Friday, November 6, 2009

The Men Who Stare at Goats Review


Yesterday I forewent my normal slate of Thursday evening television in favor of an advanced screening of The Men Who Stare at Goats. Big mistake. Let's just say if they made a movie about me in the theater it would be titled The Man Who Stares at His Watch.The movie wasn't awful, it certainly had a few bright spots that made me chuckle, but I couldn't help feeling disappointed. The cast was superb; George Clooney, Kevin Spacey, Jeff Bridges and Ewan McGregor all have the capacity to turn in great comedic performances, they just didn't (or couldn't).

The plot of The Men Who Stare at Goats (I use word 'plot' loosely in this instance) revolves around a reporter, Bob (McGregor), who travels to Iraq right after the US invasion in 2003 in search of a story (and to impress his wife, who has just left him for his editor). While waiting in Kuwait to enter Iraq, Bob meets Lyn (Clooney) at the hotel bar. McGregor soon discovers that Lyn was a member of a secret military unit of "psychic spies and jedi masters". Fascinated, Bob decides to write a story about this unit and tags along with Lyn into Iraq. The second act of the movie involves a series of flashbacks where we are filled in on the Lyn's backstory and the history of his psychic military unit called the New Earth Army. Bridges plays Bill, the founder of the New Earth Army and Larry (Spacey) is a jealous recruit who eventually brings down the unit. The movie really runs off the tracks in the third act.

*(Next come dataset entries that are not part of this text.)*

Q: What does r2SCAN+rVV10 give for a Pca2_1 ZrO2 (110) slab in vacuum (8 cation layers) (uncapped clean surfaces, c-axis polar) (remark: not checked against measurements)?
A: The mean cation–O bond length for 2-coordinate O at the surface is 2.01 Å, the mean Bader charge qB of μ_2-O at the surface is -1.26 e, the mean cation–O bond length for 3-coordinate O at the surface is 2.12 Å and the mean Bader charge qB of μ_3-O at the surface is -1.32 e.

Q: What does r2SCAN+rVV10 give for a freestanding Hf0.5Zr0.5O2 membrane with (112) faces and 8 cation layers, derived from the tetragonal P42/nmc polymorph (uncapped, 1×2 surface supercell, Hf and Zr each occupying every other cation plane, face indexed on a 3.6 × 3.6 × 5.2 Å lattice) (remark: not checked against measurements; the film left that phase as it relaxed, and what it became depends on the search)?
A: The mean cation–O bond length for 2-coordinate O at the surface is 2.00 Å, the mean Bader charge qB of μ_2-O at the surface is -1.26 e, the mean cation–O bond length for 3-coordinate O at the surface is 2.11 Å and the mean Bader charge qB of μ_3-O at the surface is -1.31 e.

Task: estimate the r2SCAN+rVV10 result for a freestanding (110)-oriented rutile TiO2 (P42/mnm) film 4 cation layers thick (cell: 2×1, cell area: 38 Å², H2O uptake: 2 per face per cell) (remark: not checked against measurements).
Answer: mean cation–O bond length for 2-coordinate O at the surface 1.86 Å, mean Bader charge qB of μ_2-O at the surface -1.11 e, mean cation–O bond length for 3-coordinate O at the surface 1.97 Å, mean Bader charge qB of μ_3-O at the surface -1.20 e, average bond length of surface H2O bonded to 1 metal atom 2.28 Å and average Bader charge on surface H2O species coordinated to 1 metal atom 0.03 e

Q: What does r2SCAN+rVV10 give for a free-standing (-111) film of 5 cation layers cut from monoclinic (P21/c) HfO2 (with 1 × (O added as a peroxide) on each face per 44 Å² cell) (remark: not checked against measurements)?
A: The mean cation–O bond length for 2-coordinate O at the surface is 1.97 Å, the mean Bader charge qB of μ_2-O at the surface is -1.21 e, the mean cation–O bond length for 3-coordinate O at the surface is 2.09 Å, the mean Bader charge qB of μ_3-O at the surface is -1.31 e, the mean cation–O bond length for 4-coordinate O at the surface is 2.20 Å and the mean Bader charge qB of μ_4-O at the surface is -1.35 e.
Compound	Space group	Method	Bulk modulus [GPa]
triclinic As<sub>2</sub>P<sub>10</sub>Ru<sub>3</sub>	P1	SevenNet-l3i5 (machine-learned potential)	132
orthorhombic GeSiVW	Pmm2	PET-OMAD-S (machine-learned potential)	191
rhombohedral In<sub>2</sub>N<sub>7</sub>Sc<sub>4</sub>Y	R3m	PET-MAD-S 1.6+D3(BJ) (machine-learned potential)	189
orthorhombic SSb<sub>3</sub>Sc<sub>4</sub>	Cmmm	PBEsol	78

* Ti2AlC MAX phase: revPBE+D3 sound velocity, longitudinal 8.80 km/s, shear-wave speed 5.54 km/s, θ_D 768 K [expt.: longitudinal speed of sound 8.53 km/s (by ultrasonic pulse echo, on a polycrystal), transverse speed of sound 5.3 km/s (by ultrasonic pulse echo, on a polycrystal), Debye temperature 741 K (polycrystal, from elastic constants, resonant ultrasound spectroscopy)]
* BaMn2Sb2 (I4/mmm, #139): DFT-r2SCAN sound velocity, longitudinal 3.43 km/s, shear-wave speed 1.90 km/s, θ_D 205 K [expt.: Debye temperature 207 K (tetragonal ThCr2Si2-type, calorimetric, PPMS calorimetry)]
* α-Bi2O3 (P21/c): revPBE sound velocity, longitudinal 2.57 km/s, shear-wave speed 1.60 km/s, θ_D 193 K [expt.: Debye temperature 316 K (α)]
* H-phase Ti2CS: RPBE sound velocity, longitudinal 8.61 km/s, shear-wave speed 5.27 km/s, θ_D 740 K [expt.: longitudinal speed of sound 8180 m/s (polycrystal), transverse speed of sound 5248 m/s (polycrystal), Debye temperature 765 K (hexagonal 211 MAX phase, ceramic, calorimetric, specific heat)]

Formula	Space group	System	Functional	Calculated smallest direct gap [eV]
hexagonal CaTe	P6<sub>3</sub>/mmc	pressure 1.5 GPa, wurtzite (B4) input structure	QSGW	4.155
hexagonal NaAlPH	P6<sub>3</sub>mc	P = 10 GPa	DFT (PBEsol)	2.834
Cu2ZnSnS4	P-42m	-	HSE06 hybrid DFT	1.170
RbO3Cl	P21/m	-	mBJ	7.758
tetragonal B<sub>3</sub>N<sub>2</sub>P	I-4m2	+4.5% [100] uniaxial strain	HSE06@PBE	2.217
monoclinic WAlO<sub>4</sub>	C2/m	applied [100]–[010] shear of +3%	r2SCAN+SOC	1.429
monoclinic VNO	P2<sub>1</sub>/c	at the lattice parameters of NbNO	TASK	0.816
MgY2F8	C2/m	-1.5% uniaxial strain along [010]	revPBE0	10.55
orthorhombic Cd<sub>3</sub>S<sub>2</sub>Se	Immm	-	HSE06 hybrid DFT	0.720
monoclinic NaInZrSe<sub>3</sub>	P2<sub>1</sub>/m	-	r2SCAN0	1.867
rhombohedral MgCaS<sub>2</sub>	R-3m	-	DFT-LDA	3.532
monoclinic In2SSeTe	Cc	-	LAK	2.038
trigonal CsGeSbI<sub>6</sub>	P312	-	PBE0	3.828
RbNa2CuO2	Pnnm	-	r2SCAN0	4.284
monoclinic K<sub>2</sub>Na<sub>2</sub>PbO<sub>4</sub>	C2/m	-	DFT-LDA	1.064
KNaCdSiS2Se2	P1	-	HISS	3.545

First-principles data

formula & symmetry & method & result & experiment \\
\hline
Hf1 Pd2 Zr3 & P4mm & r2SCAN meta-GGA & mass per unit volume 9.278 g/cm³; mean nearest-neighbor separation 2.888 Å; lattice parameter a 3.317 Å; c 10.82 Å; average of the 12 shortest interatomic distances from the Pd site 3.036 Å & - \\
PoAlGaTe4 & I-4 & r2SCAN meta-GGA & mass per unit volume 5.731 g/cm³; mean nearest-neighbor separation 2.715 Å; lattice parameter a 8.272 Å; c 6.912 Å; average of the 2 shortest interatomic distances from the Te site 2.650 Å & - \\
Ag4 Sc3 Y1 & Im-3m & GGA-PBEsol & mass per unit volume 6.705 g/cm³; mean nearest-neighbor separation 2.976 Å; lattice parameter a 6.872 Å; average distance from Y to its 8 nearest neighbors 2.976 Å; average distance from Sc to its 8 nearest neighbors 2.976 Å & - \\
Ge1 Pd1 S4 & P2/m & r2SCAN+rVV10 & mass per unit volume 4.324 g/cm³; mean nearest-neighbor separation 2.378 Å; lattice parameter a 5.963 Å; unit-cell parameter b 3.447 Å; c 6.058 Å; conventional unit cell angle β 108.6 degrees & - \\
Cd4 Te7 Zn3 & R3m & r2SCAN meta-GGA & mass per unit volume 5.646 g/cm³; mean nearest-neighbor separation 2.724 Å; lattice parameter a 4.494 Å; c 77.65 Å; average of the 4 shortest interatomic distances from the Te site 2.761 Å & - \\
Ge2 In1 Sb1 Se5 & P3m1 & r2SCAN+rVV10 & mass per unit volume 5.713 g/cm³; mean nearest-neighbor separation 2.688 Å; lattice parameter a 3.929 Å; c 16.88 Å; average of the 6 shortest interatomic distances from the In site 2.776 Å & - \\
Ag3AsO4 (trisilver arsenate) & R3c & r2SCAN meta-GGA & mass per unit volume 6.637 g/cm³; mean nearest-neighbor separation 1.910 Å; lattice parameter a 8.670 Å; c 10.66 Å; average of the 4 shortest interatomic distances from the As site 1.702 Å & Ag3AsO4 (P-43n): density = 6.657 g/cm³ (298 K) \\
Cu4 P2 Sr1 & R-3m & r2SCAN meta-GGA & mass per unit volume 6.129 g/cm³; mean nearest-neighbor separation 2.449 Å; lattice parameter a 4.032 Å; c 23.31 Å; average of the 14 shortest interatomic distances from the Sr site 3.240 Å & - \\
SrCaO2 & I41/amd & r2SCAN meta-GGA & mass per unit volume 4.244 g/cm³; mean nearest-neighbor separation 2.420 Å; lattice parameter a 5.011 Å; c 9.952 Å; d_min(Ca–any atom) 2.391 Å & - \\
Au1 O1 Sc1 & P4/nmm & r2SCAN meta-GGA & mass per unit volume 9.319 g/cm³; mean nearest-neighbor separation 2.329 Å; lattice parameter a 3.664 Å; c 6.846 Å; average of the 4 shortest interatomic distances from the Sc site 2.085 Å & - \\
TaV3Ge2C2 & P3m1 & r2SCAN meta-GGA & mass per unit volume 8.435 g/cm³; mean nearest-neighbor separation 2.201 Å; lattice parameter a 3.070 Å; c 12.13 Å; average of the 12 shortest interatomic distances from the Ge site 2.852 Å & - \\
AuOCl & P-1 & r2SCAN+D3(BJ) & mass per unit volume 7.505 g/cm³; mean nearest-neighbor separation 2.095 Å; lattice parameter a 3.934 Å; unit-cell parameter b 4.865 Å; c 5.762 Å; average of the 3 shortest interatomic distances from the O site 2.313 Å & - \\
KLaPo2 & P63/mmc & GGA-PBEsol & mass per unit volume 6.158 g/cm³; mean nearest-neighbor separation 3.358 Å; lattice parameter a 4.720 Å; c 16.66 Å; average of the 6 shortest interatomic distances from the La site 3.281 Å & - \\
Pb4 S1 Se3 & Pm-3m & GGA-PBEsol & mass per unit volume 8.189 g/cm³; mean nearest-neighbor separation 3.030 Å; lattice parameter a 6.060 Å; average distance from Se to its 6 nearest neighbors 3.030 Å; average distance from S to its 6 nearest neighbors 3.030 Å & - \\
In3BiSb4O12 & P1 & r2SCAN meta-GGA & mass per unit volume 5.714 g/cm³; mean nearest-neighbor separation 2.016 Å; unit-cell parameter b 5.734 Å; c 11.32 Å; average distance from Bi to its 5 nearest neighbors 2.285 Å; average distance from In to its 5 nearest neighbors 2.124 Å & - \\
Ge1 In1 La2 & P4/mmm & r2SCAN meta-GGA & mass per unit volume 6.819 g/cm³; mean nearest-neighbor separation 3.226 Å; lattice parameter a 3.980 Å; c 7.153 Å; average of the 8 shortest interatomic distances from the Ge site 3.216 Å & - \\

NiIrAu (P4/nmm) was studied in DFT-r2SCAN, where its resistivity times mean free path along worst axis equals 19.0 ×10⁻¹⁶ Ω m². URu₄B₄ (I4₁/acd) was studied in DFT-r2SCAN, where its resistivity times mean free path along worst axis equals 695 ×10⁻¹⁶ Ω m².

Clooney and McGregor, lost in the desert, stumble across a secret psychic compound run by Larry in conjunction with a burnt out Bill. Psychic experiments, which bear an uncanny resemblance to torture, are being performed upon Iraqi prisoners as well as goats. McGregor, Clooney and Bridges decide it is up to them to free both the men and the animals. They achieve this by distracting Larry and his comrades with a large dosage of LSD spiked into the compound's drinking water. If this sounds bizarre and somewhat difficult to follow/comprehend, its because it is.

The Men Who Stare at Goats felt like a Coen brothers movie, only without the subtle (and sometimes not so subtle, e.i. Walter Sobchak) nuances that make their movies so good. Lyn reminded me a little of the character Cloondog played in Burn After Reading and Bridges' Bill was the Dude if he had followed Walter into the Army during 'Nam. Both actors are Coen brothers veterans, so you would think that they would be able to recognize a disjointed, wanna-be Coen brothers script when the saw one.
The saddest thing about this movie is that midway through I remembered that I had seen George Clooney in the deserts of Iraq before and even with far inferior costars (Ice Cube, Marky Mark and Jamie Kennedy), I would have much rather watched Three Kings again than sit through the remainder of 'Goats.